#### PROBLEM TO WORK ON
List the letters of all the tests that the text below on CO2 conversion identifies by letter, in the order they appear.

#### PROVIDED TEXT

The second test was carried out analogously to the first one, except that the heating and holding at a temperature of 673 K for 2 h were carried out in a hydrogen atmosphere. The curve (Test F) in Figure 4 illustrates the dependence of the CO2 conversion on time, which in this case is stable and reaches a high value from the beginning (as in Tests A, C, and D). The tests performed indicate that the reducing environment (hydrogen) plays an important role in the catalytic activity of 0.3FeOx. The reduced structure of the catalyst is oxidized upon contact with air and needs to be reduced again to achieve a stabilized CO2 conversion value.

#### DATA FOR REVIEW

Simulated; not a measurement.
{"formula": "Hf3ZrO8", "space_group": "P-1", "property": "surface energy and band edges", "of": {"face": "(1 0 -2)", "termination": "4 O, with 2 O at 0.14 Å beneath it as cut"}, "method": {"name": "r²SCAN on a slab, with HSE06 for the band edges that are marked so", "program": "dft", "known_error": "In our tests on ten faces, ionisation energies were on average 0.4 eV off in HSE06 and 0.8 in r²SCAN, and up to 1.1 and 1.7 too low (MgO), and seven faces' affinities 0.3 and 0.4 eV off on average, and up to 0.9 and 1.2; the surface energy is untested."}, "notes": ["The band edges are the crystal's own, and leave out the face's states in the gap.", "The cut breaks 13.0 Hf–O (2.05 to 2.24 Å) and 2.6 Zr–O (2.06 Å) bonds per nm², for the two new faces together.", "The slab is bare and stoichiometric. A learned potential (PET-OMat) chose its cut and starting positions, from which r²SCAN relaxed it, with its middle held. A reconstruction may have been missed.", "The values leave out spin–orbit coupling.", "The remaining notes are on the crystal's structure and ground state.", "The gap in r²SCAN is typically 20 to 30% too narrow, by our tests."], "values": {"surface_energy_J_per_m2": 1.59, "ionisation_energy_eV": 6.27, "electron_affinity_eV": 1.83, "ionisation_energy_hse06_eV": 6.94, "electron_affinity_hse06_eV": 1.43, "gap_at_face_eV": 4.22, "filled_surface_states_above_valence_top_eV": 0.21, "tensile_surface_stress_averaged_over_directions_N_per_m": 0.2, "outer_atoms_move_out_from_slab_middle_A": {"O": -0.08}}, "structure": {"cell": {"a": 5.124, "b": 5.304, "c": 10.385, "alpha": 89.94, "beta": 89.92, "gamma": 80.54}, "sites": [["Hf", "2i", 0.2232, 0.2082, 0.4791], ["Hf", "2i", 0.2236, 0.2084, 0.9794], ["Hf", "2i", 0.2244, 0.7089, 0.7712], ["Zr", "2i", 0.224, 0.7088, 0.2711], ["O", "2i", 0.0497, 0.9791, 0.1281], ["O", "2i", 0.0504, 0.4769, 0.1206], ["O", "2i", 0.0526, 0.9777, 0.6284], ["O", "2i", 0.0536, 0.4797, 0.6207], ["O", "2i", 0.4289, 0.3458, 0.8335], ["O", "2i", 0.4303, 0.342, 0.3333], ["O", "2i", 0.4306, 0.844, 0.4175], ["O", "2i", 0.4314, 0.8451, 0.9164]], "relaxed_in": "r²SCAN", "starting_structure": "an ordered model of a disordered alloy, made by putting other elements into a structure from the Materials Project or the Crystallography Open Database and relaxing it with the learned potential PET-OMat", "slab": {"atoms": 120, "thickness_A": 18.1, "surface_cell": {"a": 5.3, "b": 14.6, "gamma": 83.3}}}, "ground_state": {"method": "r²SCAN", "program": "dft", "energy_above_hull_meV_per_atom": 0, "magnetic_order": "none"}, "run_times": {"this_property": ["The learned potential PET-OMat, first guess at the structure, which DFT may not use (24 atoms): 13 s on 4 vCPUs (AMD EPYC).", "The learned potential PET-OMat, screening and relaxations of candidate slabs, 4 runs: from 62 s (at most 128 atoms, 1 face) to 5.4 min (at most 128 atoms, 19 faces) on 16 vCPUs, summing to 11 min.", "r²SCAN relaxation in a fixed cell, 6 runs (cell with vacuum): from 44 s (72 atoms, 8 k-points, 6 steps) to 2.9 min (120 atoms, 8 k-points, 8 steps) on 16 vCPUs (AMD EPYC), summing to 9.7 min.", "r²SCAN single point, 12 runs: from 9 s (24 atoms, 56 k-points) to 78 s (120 atoms, 8 k-points, cell with vacuum) on 16 vCPUs (AMD EPYC), summing to 6.9 min.", "r²SCAN single point with band energies, 3 runs (cell with vacuum): from 2.6 min (120 atoms, 8 k-points, bands at 22 k-points) to 2.9 min (144 atoms, 6 k-points, bands at 17 k-points) on 16 vCPUs (AMD EPYC), summing to 8.2 min.", "r²SCAN single point with band energies, 2 runs (24 atoms, bands at 1 k-point): 13 s (18 k-points) and 16 s (24 k-points) on 4 vCPUs (AMD EPYC).", "HSE06 single point with band energies (24 atoms, 18 k-points, bands at 2 k-points): 26 s on 16 vCPUs (AMD EPYC).", "HSE06 single point (96 atoms, 2 k-points, cell with vacuum): 68 min on 32 vCPUs (AMD EPYC).", "HSE06 single point, 2 runs (72 atoms, 3 k-points, cell with vacuum): 94 min to 1.7 h each on 16 vCPUs (AMD EPYC).", "Together these used 98 vCPU-hours.", "These runs were for 3 cuts of its faces together."]}}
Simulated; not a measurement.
{"series": "Bi on Pb's site in different crystals", "what_changes": "the host, in order of its band gap", "about": "These values are gathered from the members' own records, and the series may have further members that aren't given here. A pair of members is compared in the methods that have both. The methods disagree on it if two put it in opposite orders, each by more than any stated margin, and it's otherwise too close to tell if one is within that margin. Signs are counted likewise. A percentage is null where the mean size is within the margin. Agreement between methods doesn't show that they're right.", "quantities": [{"quantity": "the donor level, at which it stops being positive, in eV below the conduction-band bottom", "methods_and_checks": ["Each member is one guest atom in a supercell at one k-point, corrected for the cell's size, and usually by a larger cell in r²SCAN, which in narrow gaps has four. With VASP its structures were searched for in PBEsol and relaxed in r²SCAN, with rVV10 where that is named. The hybrids HSE06 and DD-RSH-CAM, in our DFT code, start from those and from each other's, and r²SCAN's levels are set against HSE06's band edges, so the three aren't independent. Spin–orbit coupling is left out. Where an element has several sites, members may be on different ones. A value that isn't settled is left out, and the members' own records have further doubts. On 104 measured levels r²SCAN was 14% of the gap off on average, which passed our mark. It missed on 3d metals on a site and in Ge. On 105 measured levels HSE06 was 13% of the gap off on average, which passed our mark. It missed on 3d metals on a site, on interstitials and in Ge. On 98 measured levels DD-RSH-CAM was 16% of the gap off on average, which passed our mark. It missed on 3d metals on a site, on interstitials, in Ge, on single acceptors, on interstitial hydrogen and on 3d metals. The tests of the method as it's run here weren't blind: the calculation, and our rules for which values count, were refined after results on those cases had been seen, though nothing was fitted to them. In earlier blind tests against measurement, all three passed our mark on hydrogen and missed it on single donors, and r²SCAN passed it on 3d metals and missed it on single acceptors. A level in the gap is never negative, so the tally of signs says nothing here."], "members": [{"member": "PbTiO3 (P4mm)", "note": "It rests on a trapped carrier's orbital in r²SCAN.", "r²SCAN": 0.1, "HSE06": 0.39, "DD-RSH-CAM": 1.07}, {"member": "Pb2ZrTiO6 (R3m)", "note": "It rests on a trapped carrier's orbital in r²SCAN. It isn't settled in HSE06 and DD-RSH-CAM.", "r²SCAN": 0.57}]}, {"quantity": "formation energy from the elements at 0 K, with the Fermi level in mid-gap, in eV", "methods_and_checks": ["The guest comes from its element at 0 K, and any atom that it replaces returns to its own, so no compound limits their chemical potentials. The Fermi level is in the middle of HSE06's gap, and each method has its own lowest charge there. The elements have r²SCAN's structures and magnetic orders in each method, but for weak moments and moves worth under 0.05 eV, and any change that r²SCAN found in a larger supercell is added in each. Unless it's noted otherwise, the r²SCAN and rev-vdW-DF2 values are VASP's, shifted by our DFT code's difference from it on single points in r²SCAN. The HSE06 value comes from the same code and supercells as its levels, with no dispersion forces. The rev-vdW-DF2 value comes from single points in VASP on r²SCAN's structures and spins, at each charge within 0.5 eV of the lowest in r²SCAN. HSE06's and rev-vdW-DF2's formation energies haven't been checked against measurements."], "members": [{"member": "PbTiO3 (P4mm)", "r²SCAN": 0.25, "HSE06": 0.12, "rev-vdW-DF2": 0.19}, {"member": "Pb2ZrTiO6 (R3m)", "r²SCAN": 0.39, "HSE06": 0.28, "rev-vdW-DF2": 0.36}], "agreement": {"margin": 0.1, "all methods": {"on_each_member's_sign": {"agree": 2, "disagree": 0}, "on_each_pair's_order": {"agree": 1, "disagree": 0}}, "HSE06 against r²SCAN": {"on_each_member's_sign": {"agree": 2, "disagree": 0}, "on_each_pair's_order": {"agree": 1, "disagree": 0}, "mean_difference": -0.12, "mean_absolute_difference_as_percent_of_the_mean_size": 37.5, "mean_absolute_difference_in_changes_between_members_as_percent_of_their_mean_size": 14.3}, "rev-vdW-DF2 against r²SCAN": {"on_each_member's_sign": {"agree": 2, "disagree": 0}, "on_each_pair's_order": {"agree": 1, "disagree": 0}, "mean_difference": -0.045, "mean_absolute_difference_as_percent_of_the_mean_size": 14.1, "mean_absolute_difference_in_changes_between_members_as_percent_of_their_mean_size": 21.4}}}]}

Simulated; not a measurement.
{"formula": "Ca6Sn2P", "space_group": "P-62m", "property": "orbital make-up of the electronic states", "method": {"name": "r²SCAN, with Löwdin's projections of the states", "program": "our DFT code", "known_error": "In our tests on 61 crystals, our DFT code and VASP agreed within 0.05 eV on a centre and 1 point on a share nine times in ten, but another choice of orbitals often changes a share by 10 to 60% of itself, and typically moves a centre by 0.1 eV, or by 0.3 for an early metal's d and 0.7 for a metal's p."}, "notes": ["Our DFT code projects the states on free atoms' orbitals, made orthogonal by Löwdin's method, and our own script averages over energy, so counts and shares are approximate.", "A shell's centre is the mean energy of the middle 80% of its filled states, over all its element's atoms, and its marks are the means around their 10% and 90% points. Its count includes its share of the bonds, so a formally empty shell has one too.", "Energies are from the Fermi level, and states are counted down to −17 eV. A shell may have gaps between its marks, so its centre is a mean and needn't be a level. Weight in a distant band can pull a mark far out, and the centre too.", "Densities of states are of both spins, and are converged to about 5%, except beside narrow peaks and in dips. Those at the Fermi level are averaged over about 0.1 eV, so beside a steep edge they take in its tail.", "The rest of the states lies in shells that aren't named, such as most elements' outer s, or in no orbital, as between the atoms. Most metals' empty p shells aren't projected on, so their neighbours' counts and shares take in part of that weight.", "The empty d shell of Ca is projected on for the shares, and not for the counts.", "The d shell of Ca is wide enough to take in part of the neighbours' states, so its weight at the Fermi level can be too high.", "These states are calculated without spin–orbit coupling, which would split Sn 5p."], "caution": "The crystal's structure or ground state is in some doubt; see the notes after the results.", "structure": {"cell": {"a": 8.281, "c": 4.507}, "sites": [["Ca", "3f", 0.2482, 0, 0], ["Ca", "3g", 0.5901, 0, 0.5], ["Sn", "2c", "1/3", "2/3", 0], ["P", "1b", 0, 0, 0.5]], "relaxed_in": "r²SCAN", "starting_structure": "a calculated one from the Alexandria database"}, "values": {"filled_shells": {"Sn 5s": {"electrons_per_atom": 1.7, "centre_eV": -7.26, "lower_mark_eV": -7.7, "upper_mark_eV": -5.4}, "Sn 5p": {"electrons_per_atom": 4.4, "centre_eV": -1.76, "lower_mark_eV": -2.9, "upper_mark_eV": -0.8}, "P 3p": {"electrons_per_atom": 4.9, "centre_eV": -3.27, "lower_mark_eV": -4.0, "upper_mark_eV": -2.2}}, "states_at_the_fermi_level_per_eV_per_atom": 0.37, "mean_states_per_eV_per_atom_in_ranges_from_the_fermi_level": {"−1.5 to 0 eV": 0.43, "−0.3 to 0 eV": 0.36, "0 to 0.3 eV": 0.51, "0 to 1.5 eV": 0.86}, "shares_at_the_fermi_level_percent": {"Ca 3d": 67, "Sn 5p": 13, "P 3p": 1, "the rest": 18}, "states_at_the_fermi_level_per_eV_per_atom_of_its_element": {"Ca 3d": 0.38, "Sn 5s": 0.002, "Sn 5p": 0.22, "P 3p": 0.041}}, "ground_state": {"method": "r²SCAN", "program": "our DFT code", "energy_above_hull_meV_per_atom": 109, "magnetic_order": "ferromagnetic"}, "notes_on_the_results": {"notes": ["Within 1.5 eV of the Fermi level the density of states, per eV and atom and averaged over about 0.1 eV, is highest (1.33) at +0.70 eV. It stays above half of that from +0.33 to +1.18 eV. Within 1.5 eV of the Fermi level it is lowest (0.16) at −0.70 eV.", "The remaining notes are on the crystal's structure and ground state.", "DFT often gives a metal weak moments that the real one lacks, so this one's may not be real."]}, "run_times": {"this_property": ["Our DFT code, r²SCAN single point with density of states, 2 runs (9 atoms, 200 k-points, 1,215-point k-mesh for the density of states, spin-polarised): 30 to 64 s each on 16 vCPUs.", "Of these, the runs added for the analysis of the shells (methods run: r²SCAN) used 8.0 vCPU-minutes.", "Of these, the runs added for the analysis of the Fermi level (methods run: r²SCAN) used 17 vCPU-minutes.", "A calculation may also rest on runs that weren't added for it."]}}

#### ANSWER TO THE EXERCISE
F, A, C, D